Salman Khan, Founder of the World’s Largest Online School, to Speak March 6

Khan Academy founder Salman Khan, whose simple YouTube tutorials to help young cousins with homework exploded into “one-world schoolhouse” with 3,900 lessons viewed more than 230 million times, will speak in Berkeley March 6 about the online learning revolution.

The Dean’s Speaker Series event, which begins at 12:30 p.m. in the Chevron Auditorium at the International House, is free and open to the Haas community. The lecture is co-sponsored by the Haas Education Leadership Club. Visit the Dean’s Speaker Series website to complete the required registration.

Khan was a hedge fund analyst in 2006 when he began uploading math and science tutorials to YouTube. At first, they were meant for young family members, but his low-key approach caught on like wildfire. In 2009, he quit his day job to focus on building Khan Academy, a nonprofit with the mission of “changing education for the better by providing a free world-class education for anyone anywhere.”

In a November 2012 Forbes magazine cover story titled the “$1 Trillion Opportunity,” Khan said he could have started a venture-backed business with a social mission, but he sees himself as part of a disruptive revolution that will forever re-shape how people learn.

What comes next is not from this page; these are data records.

Relaxed surfaces of BaLa3Y2HfScO12 (P1)

Miller indices refer to the conventional cell with roughly a = 5.8 Å, b = 6.0 Å, c = 8.4 Å, alpha = 90.0°, beta = 89.8°, gamma = 90.0°. A slab's termination, or an adsorbate's site, needn't be the most stable one. Unless it was free, the lattice is the bulk crystal's, which may come from another functional.

A (001) slab (2 Ba, 2 Hf, 6 La, 24 O, 2 Sc and 4 Y atoms), relaxed in r2SCAN with the first 18 atoms held:
40
Lattice="5.8418 0 0 -0.0042 5.9864 0 0 0 31.0016" pbc="T T F"
Y 4.419 2.963 12.539
Sc 1.464 5.905 12.499
O 5.643 1.118 12.749
O 0.494 4.04 12.924
O 1.883 0.225 14.541
La 1.418 2.588 14.571
Ba 4.457 5.745 14.586
O 3.785 2.979 14.736
O 0.325 3.985 16.265
O 5.615 1.232 16.387
Hf 4.448 2.908 16.743
Y 1.502 5.865 16.723
O 2.812 1.68 17.256
O 3.309 4.591 17.265
O 5.06 2.706 18.735
O 0.84 5.552 18.845
La 4.386 0.191 18.879
La 1.584 3.154 18.883
O 5.425 1.153 8.231
O 0.272 4.041 8.164
Y 1.373 5.946 8.387
Hf 4.533 2.941 8.539
O 3.168 4.509 8.933
O 2.804 1.645 8.996
La 4.324 0.183 10.402
O 5.012 2.795 10.427
La 1.607 3.202 10.438
O 0.877 5.665 10.477
O 3.202 4.764 12.048
O 2.626 1.694 12.128
O 3.229 4.763 20.495
O 2.564 1.705 20.566
Y 4.49 2.919 20.896
Sc 1.424 5.824 20.878
O 5.545 0.974 21.119
O 0.529 3.979 21.302
La 1.664 2.478 22.729
O 1.81 0.234 22.944
Ba 4.33 5.682 22.942
O 3.825 2.966 23.052

A (11-2) slab (4 Ba, 4 Hf, 12 La, 48 O, 4 Sc and 8 Y atoms), relaxed in r2SCAN with the first 32 atoms held:
80
Lattice="8.3674 0 0 0.147 11.818 0 0 0 27.1487" pbc="T T F"
O 5.283 5.047 11.659
La 5.204 7.879 11.918
Ba 1.053 8.032 12.05
O 5.316 11.731 11.963
Sc 3.259 5.121 12.087
Y 7.457 5.191 12.101
O 1.302 10.617 12.09
Hf 3.316 11.107 12.076
Y 7.49 11.063 12.061
La 1.264 2.429 12.195
La 5.555 2.381 12.151
O 1.232 5.06 12.745
O 3.5 3.21 13.03
O 7.72 1.171 13.237
O 3.83 9.386 13.194
O 6.888 6.963 13.332
O 2.739 0.35 13.817
O 6.883 3.86 13.838
O 3.681 6.24 13.888
O 7.475 9.88 13.965
O 1.201 8 14.618
O 1.088 2.865 14.922
La 1.123 10.832 14.877
O 5.44 1.751 15.049
Y 3.261 2.197 15.02
Hf 7.455 2.241 15.035
Sc 7.545 8.073 15.045
Ba 5.339 10.984 15.008
La 1.473 5.333 15.11
Y 3.375 8.143 15.059
La 5.55 5.381 15.154
O 5.518 8.012 15.703
O 2.746 6.062 8.12
O 7.36 4.005 8.228
O 7.001 9.976 8.182
O 3.28 0.083 8.262
O 1.009 2.03 8.722
La 0.978 4.914 8.982
Ba 5.214 5.085 8.997
Y 3.151 7.911 9.09
Y 3.127 2.071 9.153
Sc 7.441 2.296 9.242
O 5.419 7.692 9.21
Hf 7.371 8.366 9.225
O 1.07 8.767 9.166
La 1.367 11.205 9.205
La 5.42 11.226 9.288
O 5.34 2.055 9.605
O 7.582 0.301 10.087
O 7.895 6.449 10.175
O 2.647 3.896 10.403
O 3.621 9.937 10.355
O 2.602 0.905 10.906
O 6.993 9.208 10.946
O 7.728 3.249 11.015
O 3.167 6.918 11.005
O 7.79 6.194 16.026
O 7.954 0.527 16.126
O 3.606 4.137 16.123
O 2.913 9.986 16.135
O 7.009 3.429 16.731
O 2.769 6.772 16.776
O 7.944 9.31 16.762
O 3.233 0.989 17.019
O 5.317 5.799 17.813
O 5.494 10.909 17.8
La 5.346 2.008 17.851
Hf 3.408 5.016 17.87
Sc 3.373 10.833 17.884
O 1.351 4.788 18.036
Y 7.575 5.333 17.984
La 1.351 8.32 18.039
La 5.676 8.27 18.026
Y 7.706 11.251 17.986
Ba 1.254 2.154 18.274
O 1.422 10.834 18.503
O 3.582 8.945 18.71
O 7.201 1.332 18.927
O 3.798 3.388 18.898
O 7.737 7.302 18.881

A (100) slab (2 Ba, 2 Hf, 6 La, 24 O, 2 Sc and 4 Y atoms), relaxed in r2SCAN with the first 16 atoms held:
40
Lattice="5.9864 0 0 -0.0488 8.3654 0 0 0 26.9709" pbc="T T F"
O 3.026 4.313 11.366
La 0.286 0.093 11.949
Y 3.009 2.118 12.008
Ba 5.79 4.165 12.04
Hf 2.954 6.323 12.02
O 2.751 8.316 12.625
O 1.163 2.333 13.229
O 1.277 5.971 13.188
O 4.029 5.851 13.742
O 4.084 2.51 13.924
O 5.645 0.068 14.248
La 2.632 4.161 14.84
Sc 5.948 2.089 14.897
Y 5.908 6.313 14.919
La 3.246 0.108 14.991
O 0.269 4.133 15.304
O 3.909 2.244 8.329
O 3.71 6.128 8.337
O 5.747 0.072 8.614
La 2.771 4.107 9.001
La 3.226 0.053 9.096
Sc 5.797 2.029 9.139
O 0.36 4.109 9.084
Y 5.765 6.328 9.093
O 1.694 1.648 10.2
O 1.654 6.827 10.425
O 4.862 1.682 10.881
O 4.682 6.815 10.947
O 1.767 1.704 16.005
O 1.828 6.762 16.04
O 4.665 1.627 16.596
O 4.568 6.638 16.682
O 2.936 4.314 17.584
Hf 2.694 6.394 17.752
Y 2.721 2.006 17.885
Ba 5.798 4.155 17.926
La 5.73 0.02 18.081
O 3.29 8.241 18.469
O 0.951 6.39 18.68
O 0.793 1.931 18.804

A (010) slab (2 Ba, 2 Hf, 6 La, 24 O, 2 Sc and 4 Y atoms), relaxed in r2SCAN with the first 16 atoms held:
40
Lattice="5.8418 0 0 -0.0322 8.3655 0 0 0 27.3671" pbc="T T F"
O 0.743 8.356 11.829
Ba 4.393 4.251 11.997
Y 1.438 2.115 12.129
Sc 1.399 6.339 12.145
O 1.815 4.299 12.464
La 4.285 8.326 12.455
O 5.574 6.096 13.346
O 5.546 2.459 13.481
O 2.744 1.592 13.934
O 2.583 6.829 13.886
La 1.349 4.283 14.826
O 4.991 0.12 14.969
Hf 4.379 2.112 15.159
O 3.717 4.119 15.219
Y 4.351 6.317 15.19
La 1.484 8.34 15.417
O 2.268 6.386 8.23
O 2.496 1.88 8.317
O 4.973 0.141 8.848
La 1.557 4.254 8.971
O 3.925 4.111 9.19
Y 4.245 6.385 9.164
Hf 4.23 2.018 9.274
La 1.407 8.314 9.369
O 0.276 2.515 10.13
O 0.331 5.895 10.245
O 3.142 6.83 10.94
O 3.329 1.624 10.953
O 0.291 2.578 16.174
O 0.446 5.957 16.163
O 3.216 1.625 16.795
O 3.125 6.807 16.983
O 0.974 0.019 17.709
Sc 1.3 6.249 17.964
Y 1.33 2.231 18.057
Ba 4.379 4.266 18.223
O 1.822 4.333 18.302
La 4.536 8.356 18.373
O 5.471 6.396 19.043
O 5.314 2.019 19.1

A (-112) slab (4 Ba, 4 Hf, 12 La, 48 O, 4 Sc and 8 Y atoms), relaxed in r2SCAN with the first 32 atoms held:
80
Lattice="8.3615 0 0 -0.217 11.8705 0 0 0 27.371" pbc="T T F"
O 2.974 11.296 11.621
La 3.224 2.106 11.996
La 7.468 2.185 12.07
Y 0.936 5.185 12.201
Sc 5.057 5.166 12.238
Y 0.772 11.149 12.227
Hf 4.995 11.157 12.206
O 7.132 4.565 12.317
Ba 7.033 8.236 12.346
O 3.045 5.896 12.365
La 2.651 8.245 12.377
O 6.966 11.16 12.883
O 4.584 9.371 13.261
O 1.339 1.209 13.381
O 4.382 3.56 13.488
O 0.469 6.868 13.576
O 1.284 9.631 13.795
O 4.827 0.458 13.873
O 5.43 6.253 14.034
O 1.212 4.068 14.149
O 7.27 2.393 14.569
La 7.303 5.073 14.944
La 3.184 5.153 15.018
Y 5.015 8.152 15.148
Y 5.068 2.246 15.175
Hf 0.929 2.254 15.154
Sc 0.774 8.133 15.185
O 2.849 7.532 15.264
O 7.123 8.864 15.312
Ba 2.75 11.203 15.294
La 6.729 11.213 15.324
O 2.9 2.257 15.831
O 5.457 5.975 8.237
O 5.36 0.127 8.277
O 0.929 4.101 8.405
O 1.099 10.25 8.431
O 7.278 8.571 8.846
La 7.089 11.03 9.104
Y 5.164 2.107 9.243
Ba 2.988 5.305 9.232
Y 5.214 7.886 9.233
La 3.12 11.105 9.232
La 7.221 5.102 9.327
O 2.962 8.219 9.349
Hf 0.893 8.43 9.32
O 2.933 1.615 9.384
Sc 0.963 2.411 9.358
O 7.223 2.714 9.503
O 0.662 6.522 10.243
O 5.324 10.026 10.424
O 0.292 0.519 10.458
O 4.613 3.813 10.615
O 5.551 6.716 10.943
O 5.462 1.051 11.124
O 0.78 9.267 11.057
O 1.249 3.239 11.155
O 0.565 0.468 16.192
O 5.318 4.224 16.203
O 4.723 9.986 16.289
O 0.103 6.515 16.352
O 5.632 0.837 16.804
O 0.508 3.478 16.821
O 1.176 9.355 16.91
O 5.24 7.003 17.113
O 2.971 5.438 17.69
La 2.922 8.048 17.936
Hf 5.051 5.062 17.963
La 7.18 8.213 17.971
Y 0.7 5.394 18.082
O 7.002 10.601 18.087
Sc 4.881 10.862 18.052
Y 0.733 11.274 18.108
O 2.963 11.673 18.068
La 2.85 2.142 18.21
Ba 7.096 2.282 18.413
O 6.935 5.176 18.608
O 4.648 3.369 18.946
O 0.815 7.377 18.946
O 4.584 9.157 18.972
O 0.959 1.315 19.134

A (1-12) slab (4 Ba, 4 Hf, 12 La, 48 O, 4 Sc and 8 Y atoms), relaxed in r2SCAN with the first 31 atoms held:
80
Lattice="8.3615 0 0 0.1921 11.7897 0 0 0 27.5348" pbc="T T F"
O 3.042 6.538 11.737
La 3.212 3.911 12.245
La 7.455 3.837 12.325
Sc 0.966 6.617 12.337
O 2.887 0.077 12.396
Y 5.056 0.733 12.386
Hf 0.917 0.754 12.393
Y 5.207 6.654 12.357
La 2.843 9.426 12.449
Ba 7.225 9.456 12.44
O 7.257 1.339 12.532
O 7.315 6.49 13.068
O 1.34 4.822 13.425
O 4.776 8.542 13.575
O 0.724 10.877 13.565
O 4.369 2.419 13.7
O 1.476 8.008 13.835
O 4.74 5.279 14.04
O 1.2 1.759 14.208
O 5.597 11.369 14.316
O 7.12 3.591 14.704
La 7.29 0.964 15.213
La 3.172 0.89 15.292
Y 0.924 3.707 15.324
Sc 5.045 3.67 15.305
Ba 2.942 6.509 15.408
La 6.921 6.479 15.417
O 7.158 8.92 15.364
Y 0.965 9.576 15.353
Hf 5.187 9.597 15.361
O 3.167 10.181 15.5
O 5.537 11.502 8.417
O 0.809 1.587 8.507
O 5.388 5.583 8.512
O 1.281 7.36 8.511
O 7.304 9.173 8.946
La 7.357 6.815 9.249
Ba 3 0.525 9.371
La 7.101 0.741 9.421
Y 0.956 3.49 9.407
La 3.309 6.769 9.396
Y 1.061 9.403 9.365
O 7.078 3.204 9.47
Hf 5.185 3.875 9.544
Sc 5.405 9.779 9.451
O 3.1 4.217 9.58
O 3.295 9.47 9.638
O 5.488 7.767 10.444
O 4.746 2.065 10.54
O 0.251 5.353 10.718
O 0.753 11.355 10.665
O 5.726 10.875 11.049
O 0.882 8.339 11.189
O 5.438 4.714 11.284
O 1.25 2.565 11.365
O 3.044 3.61 15.974
O 5.353 1.85 16.346
O 0.544 5.612 16.465
O 4.878 7.874 16.457
O 0.306 11.305 16.543
O 5.62 5.081 16.856
O 5.473 10.687 17.129
O 0.607 2.414 17.182
O 1.342 8.368 17.255
O 2.833 0.533 17.811
La 3.113 9.803 18.146
Sc 0.681 0.529 18.164
O 2.966 6.178 18.227
Hf 0.884 6.508 18.188
Y 5.032 0.911 18.27
La 2.732 3.69 18.33
Y 5.082 6.882 18.344
La 7.344 9.697 18.302
O 7.346 7.218 18.411
Ba 7.053 3.581 18.543
O 7.114 0.687 18.789
O 1.059 10.526 19.103
O 4.567 2.827 19.191
O 4.913 8.836 19.202
O 0.803 4.845 19.254

A (11-1) slab (3 Ba, 3 Hf, 9 La, 36 O, 3 Sc and 6 Y atoms), relaxed in r2SCAN with the first 23 atoms held:
60
Lattice="8.3674 0 0 -4.1389 9.3464 0 0 0 27.3601" pbc="T T F"
O 1.088 1.12 11.553
O 3.681 4.649 11.641
O 3.83 7.853 11.979
La 1.473 3.402 12.513
La 5.55 3.434 12.57
O 1.201 6.087 12.89
O -0.893 8.077 12.866
O 3.638 1.91 13.16
Sc -0.822 6.021 13.319
O 7.025 0.948 13.45
Y 3.375 6.083 13.354
O -0.581 3.91 13.609
O 5.518 5.755 13.924
La 1.123 8.691 14.032
Ba -3.028 8.794 14.205
O 2.802 4.271 14.581
O 1.359 1.887 15.062
O 2.807 7.374 15.083
Y -0.82 2.319 15.176
Hf 3.374 2.356 15.204
O 5.374 2.984 15.294
O -0.401 6.513 15.382
O 3.888 0.37 15.719
O -0.667 2.491 8.111
La 5.749 1.564 8.944
La 1.17 1.349 9.012
O 5.363 3.94 9.131
O 3.291 6.061 9.185
O 7.715 0.01 9.525
Y -0.862 4.124 9.597
O -1.735 8.61 9.625
O 3.471 1.985 9.664
Sc 3.401 4.153 9.702
O 1.307 3.865 10.035
La 5.149 6.95 10.207
Ba 1.236 6.908 10.429
O 6.979 2.44 10.883
O 5.441 0.1 11.155
O -1.369 5.59 11.152
Y 3.255 0.404 11.402
Hf 7.48 0.458 11.53
La 5.788 5.347 16.352
La 1.332 5.418 16.468
O 7.522 0.568 16.599
O -2.905 7.881 16.645
O -0.441 3.66 16.867
Sc 3.377 7.899 16.907
O 3.088 2.897 17.2
Y -0.742 8.003 17.338
O 3.638 5.827 17.417
O 1.469 7.733 17.517
La 1.22 1.372 17.85
O -1.004 5.94 18.071
Ba 5.462 1.249 18.153
O 2.978 0.291 18.67
O 5.592 3.859 18.848
Hf -0.693 4.021 18.812
Y 3.463 4.277 18.803
O 1.307 4.372 18.991
O -0.503 2.073 19.212

A (110) slab (6 Ba, 6 Hf, 18 La, 72 O, 6 Sc and 12 Y atoms), relaxed in r2SCAN with the first 48 atoms held:
120
Lattice="8.3655 0 0 0.1148 16.7344 0 0 0 28.3384" pbc="T T F"
O 8.3 1.485 11.911
O 8.358 9.852 11.911
O 1.595 7.125 11.987
O 6.87 7.29 11.973
O 1.653 15.492 11.987
O 6.927 15.657 11.973
O 4.131 5.15 12.079
O 4.189 13.518 12.079
La 4.145 3.135 13.397
La 4.203 11.502 13.397
O 5.828 1.36 13.593
O 1.604 4.676 13.63
Ba 4.188 7.286 13.598
O 5.885 9.728 13.593
O 1.662 13.043 13.63
Ba 4.246 15.653 13.598
O 2.486 1.462 13.748
O 2.544 9.829 13.748
O 6.841 4.74 13.764
O 6.899 13.107 13.764
La 0.089 2.817 13.917
La 0.114 6.894 13.852
La 0.146 11.184 13.917
La 0.171 15.261 13.852
O 0.035 0.581 15.06
O 0.092 8.948 15.06
O 4.318 4.508 15.365
O 2.349 7.15 15.39
O 4.375 12.875 15.365
O 2.406 15.518 15.39
O 5.985 7.025 15.455
O 6.043 15.392 15.455
Sc 2.054 0.808 15.745
Y 6.279 0.834 15.75
Sc 2.112 9.175 15.745
Y 6.336 9.202 15.75
Y 2.123 4.977 15.804
Hf 6.328 5.008 15.792
Y 2.18 13.345 15.804
Hf 6.385 13.375 15.792
O 8.323 5.566 16.091
O 8.38 13.933 16.091
O 1.56 2.839 16.167
O 6.835 3.004 16.153
O 1.618 11.206 16.167
O 6.892 11.371 16.153
O 4.096 0.865 16.259
O 4.154 9.232 16.259
O 4.199 0.882 7.956
La 4.283 15.899 9.139
Ba 4.183 2.925 9.193
Ba 4.198 12.103 9.343
O 5.894 14.06 9.42
O 2.426 5.808 9.547
O 5.912 5.842 9.455
La 4.158 7.118 9.451
O 1.524 8.994 9.524
O 2.505 14.126 9.535
O 1.422 0.609 9.579
O 6.945 0.619 9.683
O 6.969 9.06 9.651
La 0.204 15.493 9.826
La 0.053 2.555 9.865
La 0.096 7.147 9.899
La 0.121 10.975 9.893
O 0.067 4.805 10.849
O 0.12 13.152 10.887
O 6.047 2.915 11.082
O 2.297 3.028 11.063
O 6.001 11.3 11.14
O 2.39 11.42 11.074
O 4.296 0.499 11.18
O 4.351 8.703 11.199
Sc 2.066 5.032 11.531
Y 6.321 5.07 11.545
Sc 2.13 13.473 11.534
Y 6.371 13.508 11.535
Hf 6.273 0.884 11.613
Y 2.223 9.251 11.638
Hf 6.3 9.275 11.603
Y 2.147 0.863 11.66
La 4.214 15.699 17.649
O 1.82 0.284 17.803
O 5.822 5.373 17.782
La 4.15 7.21 17.767
O 1.698 8.905 17.848
O 5.828 13.716 17.811
O 6.534 0.189 17.856
Ba 4.15 2.996 17.948
O 2.56 5.453 17.879
O 6.814 8.972 17.896
Ba 4.209 11.258 17.858
O 2.713 13.756 17.913
La 0.169 10.958 18.052
La 0.242 15.483 18.084
La 0.087 2.824 18.203
La 0.132 6.951 18.244
O 0.101 13.226 19.162
O 0.045 4.846 19.317
O 4.256 0.586 19.435
O 2.05 2.888 19.55
O 4.33 8.887 19.465
O 6.315 2.715 19.588
O 2.302 11.368 19.674
Sc 2.001 13.348 19.706
Hf 6.286 0.653 19.765
O 8.319 0.773 19.753
Sc 2.212 5.014 19.838
Hf 6.381 9.125 19.809
O 6.102 11.222 19.771
Y 6.462 13.364 19.82
Y 6.196 4.993 19.946
Y 2.129 0.706 20.008
O 1.774 7 20.006
O 6.651 7.154 20.018
Y 2.156 9.108 20.033
O 8.353 9.534 20.064
O 4.115 4.973 20.24
O 2.037 15.259 20.17
O 6.446 15.446 20.345

A (001) slab (4 Ba, 4 Hf, 12 La, 48 O, 4 Sc and 8 Y atoms), relaxed in r2SCAN with the first 46 atoms held:
80
Lattice="5.9864 0 0 0.0083 11.6836 0 0 0 32.726" pbc="T T F"
La 0.241 1.488 12.238
La 3.206 4.287 12.242
O 5.605 5.03 12.204
La 0.245 7.329 12.238
La 3.21 10.129 12.242
O 5.609 10.872 12.204
O 4.752 2.656 13.716
O 1.665 3.189 13.744
O 4.756 8.497 13.716
O 1.669 9.031 13.744
Sc 5.908 4.374 14.223
Sc 5.912 10.216 14.223
Y 2.964 1.42 14.263
Y 2.968 7.262 14.263
O 1.118 0.198 14.474
O 1.123 6.04 14.474
O 4.043 5.345 14.648
O 4.048 11.187 14.648
Ba 5.746 1.38 16.31
O 0.228 3.958 16.265
La 2.591 4.422 16.295
Ba 5.75 7.222 16.31
O 0.232 9.8 16.265
La 2.595 10.264 16.295
O 2.981 2.054 16.461
O 2.985 7.896 16.461
O 3.988 5.514 17.99
O 3.993 11.356 17.99
O 1.232 0.226 18.111
O 1.236 6.068 18.111
Y 5.868 4.336 18.447
Y 5.872 10.177 18.447
Hf 2.909 1.392 18.468
Hf 2.913 7.234 18.468
O 4.593 2.53 18.989
O 1.683 3.028 18.98
O 4.597 8.372 18.989
O 1.687 8.87 18.98
O 2.707 0.78 20.459
O 2.711 6.622 20.459
La 0.192 1.455 20.604
La 3.157 4.255 20.607
O 5.556 4.998 20.57
La 0.197 7.297 20.604
La 3.161 10.097 20.607
O 5.56 10.84 20.57
Ba 5.726 7.346 7.99
O 0.367 9.714 7.953
O 3.108 7.938 8.105
La 2.558 10.108 8.292
O 1.353 0.319 9.643
O 4.219 5.646 9.616
O 4.025 11.493 9.603
O 1.154 6.232 9.821
Hf 2.99 7.177 10.026
Y 5.878 10.347 10.028
Y 5.95 4.41 10.187
Hf 2.952 1.415 10.258
O 4.668 8.472 10.548
O 1.858 9.078 10.457
O 4.558 2.669 10.655
O 1.676 3.014 10.671
O 2.766 0.809 12.091
O 2.762 6.678 12.059
O 4.622 8.546 21.943
O 1.552 8.943 21.975
O 4.728 2.61 22.095
O 1.708 3.195 22.169
Sc 5.878 10.235 22.431
Sc 5.798 4.444 22.643
Y 2.922 7.254 22.558
O 0.952 0.245 22.75
Y 2.932 1.217 22.717
O 1.117 6.033 22.82
O 3.93 5.335 22.904
O 4.221 11.184 23.047
La 2.431 4.186 24.351
Ba 5.646 1.458 24.635
O 0.204 3.857 24.561
O 3.017 2.096 24.726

Khan has raised more than $16.5 million in funding for the academy, which has a staff of 34. By the end of 2012, the site was getting 6 million unique visitors each month, and Khan’s courses—most of which he has personally created—had been translated into 24 languages. Khan, who holds degrees from the Massachusetts Institute of Technology and Harvard Business School, was named to Time magazine’s 2012 list of the 100 most influential people in the world.